The Fragrance of Christ

What we want to be. 2 Corinthians 2.14-16

2 Corinthians 2 (5)

Pray Psalm 23.1, 2.
The LORD is my shepherd;
I shall not want.
He makes me to lie down in green pastures;
He leads me beside the still waters.

Sing Psalm 23.1, 2.
(The Gift of Love: Though I May Speak with Bravest Fire)
Because the LORD my Shepherd is I shall not want, for I am His!
He makes me lie in pastures full; I rest in Him by waters still.

Read 2 Corinthians 2.1-16; meditate on verses 14-16.


1. How did Paul describe himself and other believers?

2. How was this received?

We are familiar with the Peanuts© character Pigpen. Everywhere he goes, a cloud of dust stirs up around him.

Even in the dead of winter, during a snowstorm, Pigpen’s dust cloud is his defining attribute.

Just so, the Lord intends a “fragrance of Christ” to emanate from us in all our words and deeds (v. 14). We are God’s diffusers in the world, to emit “the fragrance of His knowledge in every place.” Wherever you go in your Personal Mission Field, whomever you’re with, and whatever you’re doing, something that “smells” of the beauty, compassion, loveliness, truth, and righteousness of Jesus can be made known, arising from your soul as surely as the dust does around good Pigpen.

Those who know the Lord need us to be a faithful fragrance of Christ that they might be encouraged to know, love, and serve Him more. To believers in Jesus, the fragrance of Christ will be sweet, welcome, and a source of fuller and more abundant life in the Lord (v. 15).

But that won’t be true of everyone who catches a whiff of Jesus in us. To those who are still dead in their trespasses and sin, Jesus will have the odor of death (vv. 15, 16).

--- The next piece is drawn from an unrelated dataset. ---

First-principles data

Ga4CdSb4S [R3m, #160], at a temperature of 600 K | r2SCAN+rVV10 | lattice thermal conductivity: 5.4 W/(m K) | isotopically pure lattice thermal conductivity: 5.4 W/(m K) | lattice thermal conductivity in 100 nm grains: 3.0 W/(m K) | lattice thermal diffusivity: 3.6 mm²/s | isochoric heat capacity: 1.47 MJ/(m³ K) | heat capacity weighted anharmonic linewidth percent of frequency: 2.1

He will be perceived as a threat to their “liberty”, a killjoy for their fun, or a cruel taskmaster for a lifestyle they do not prefer.

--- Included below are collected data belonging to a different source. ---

Computed values

δ-Al3Pd2 [No. 164], Pd-site Cu, 1-in-18 replacement
functional: SOGGA
substitutional energy: 1.36 eV

W4S7Te [Pm], I substituting for S (site 6 of 7), 1 in 28
functional: r²SCAN+D3(BJ)
substitutional energy: 2.67 eV

cotunnite HfO2, Hf-site Cu, 1-in-16 replacement
functional: MACE-MPA-0 (machine-learned potential)
substitutional energy: 11.22 eV

Al4ZrHf [No. 216], Zr-site Sc, 1-in-4 replacement
functional: r2SCAN
substitutional energy: 0.24 eV

perovskite GaYO3 [No. 62], O-site C (4-fold site), 1-in-24 replacement
functional: r²SCAN+D3(BJ)
substitutional energy: 8.68 eV

Zn2Hg2SeTe3 [No. 115], Te-site Cl (next to 2 Hg and 2 Zn), 1-in-12 replacement
functional: vdW-DF3-opt1
remark: doubtful: it includes the strain energy of another functional's geometry
substitutional energy: -0.26 eV

Zn2KBO3Br2 [No. 155], Zn-site Cd, 1-in-14 replacement
functional: HSE06
substitutional energy: 0.86 eV

Sn2Pd4Ca [No. 140], Pd-site Cu, 1-in-16 replacement
functional: HSE06
remark: doubtful
substitutional energy: 0.84 eV

chalcopyrite AgGaS2 [I-42d], Cr substituting for Ag, 1 in 8
functional: LDA
remark: doubtful: it includes the strain energy of another functional's geometry
substitutional energy: 0.89 eV

WCrMn4 [F-43m], Re substituting for W, 1 in 4
functional: AM05
remark: doubtful: it includes the strain energy of another functional's geometry
substitutional energy: -0.28 eV

InLa2Si2 [No. 127], Si-site Ge, 1-in-12 replacement
functional: HSE06
substitutional energy: -0.23 eV

Ga2AuPd2 [No. 127], Au-site Cu, 1-in-6 replacement
functional: SevenNet-l3i5 (machine-learned potential)
substitutional energy: 0.27 eV

GaInAsSb [No. 31], Ga-site Ge, 1-in-8 replacement
functional: PET-MAD-S 1.6 (machine-learned potential)
substitutional energy: 1.02 eV

Bi2O2Te [No. 139], Te-site Ge, 1-in-5 replacement
functional: r2SCAN
substitutional energy: 2.23 eV

Hf3CSb [No. 63], C-site B, 1-in-6 replacement
functional: rMS-RPBEl
remark: doubtful: it includes the strain energy of another functional's geometry
substitutional energy: 0.69 eV

In3Co2 [No. 164], Co-site Zn, 1-in-12 replacement
functional: PBEsol
substitutional energy: -0.24 eV

GeSb4Se7 [No. 164], Se-site Te (site 3 of 4), 1-in-28 replacement
functional: LDA
remark: doubtful: it includes the strain energy of another functional's geometry
substitutional energy: 0.32 eV

InGaSTe [P-6m2], Bi substituting for Te, 1 in 8
functional: rVV10
substitutional energy: 0.93 eV

In8PAs6Sb [No. 42], In-site Ge (next to 2 As, 1 P and 1 Sb), 1-in-16 replacement
functional: r2SCAN
remark: doubtful
substitutional energy: 1.30 eV

Co7Rh [No. 225], Rh-site Mn, 1-in-4 replacement
functional: r2SCAN
substitutional energy: -0.19 eV

GdAgSi [P-62m], Hf substituting for Gd, 1 in 9
functional: PBEsol
substitutional energy: 0.75 eV

WV4Ti [No. 216], W-site Cr, 1-in-4 replacement
functional: PET-OMat-S (machine-learned potential)
substitutional energy: 1.11 eV

HgSn2Pb3Te6 [No. 2], Te-site Bi (next to 3 Pb and 3 Sn), 1-in-18 replacement
functional: BEEF-vdW
remark: doubtful: it includes the strain energy of another functional's geometry
substitutional energy: 1.28 eV

SbSI [No. 12], I-site Br, 1-in-12 replacement
functional: HSE06+D3(BJ)
remark: doubtful: it includes the strain energy of another functional's geometry
substitutional energy: -0.15 eV

In3Cu8Mg [No. 156], In-site Si (next to 12 Cu, 3 In and 1 Mg), 1-in-9 replacement
functional: HSE06
substitutional energy: 0.94 eV

monoclinic fergusonite NbLuO4, Lu-site Pb, 1-in-4 replacement
functional: PBEsol
substitutional energy: 7.67 eV

Zn2HgSSe2 [No. 156], Hg-site Li, 1-in-4 replacement
functional: HSE06
remark: doubtful: it includes the strain energy of another functional's geometry
substitutional energy: -1.09 eV

SnGeSeTe [No. 8], Se-site P, 1-in-9 replacement
functional: MACE-MPA-0 (machine-learned potential)
remark: doubtful
substitutional energy: 1.01 eV

Fe5Si3 [No. 193], Fe-site Al (15-fold site), 1-in-20 replacement
functional: PET-OMat-S (machine-learned potential)
substitutional energy: 0.10 eV

PtCo2Y5 [No. 69], Co-site Fe, 1-in-8 replacement
functional: r2SCAN
remark: doubtful: it includes the strain energy of another functional's geometry
substitutional energy: 0.86 eV

ZrIBr2 [Cmcm], S substituting for Br, 1 in 16
functional: r²SCAN+D3(BJ)+SOC
remark: doubtful: it includes the strain energy of another functional's geometry
substitutional energy: -0.16 eV

Sr3CaHf4O12 [Pm], Ti substituting for Hf (site 2 of 2), 1 in 8
functional: r²SCAN+rVV10
remark: doubtful: it includes the strain energy of another functional's geometry
substitutional energy: 1.22 eV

Only grace can awaken such people from the deadness of sin to newness of life in Christ; and the way we live our faith before them can bring an environment of grace into their lives, which may, over time, make them more inclined to “smell the roses” of Jesus and come to faith in Him.

How will you diffuse the fragrance of Jesus today?

Treasures Old and New: Matthew 13.52; Psalm 119.162.
The psalmist David prayed, “Surely goodness and mercy shall follow me all the days of my life…” (Ps. 23.6).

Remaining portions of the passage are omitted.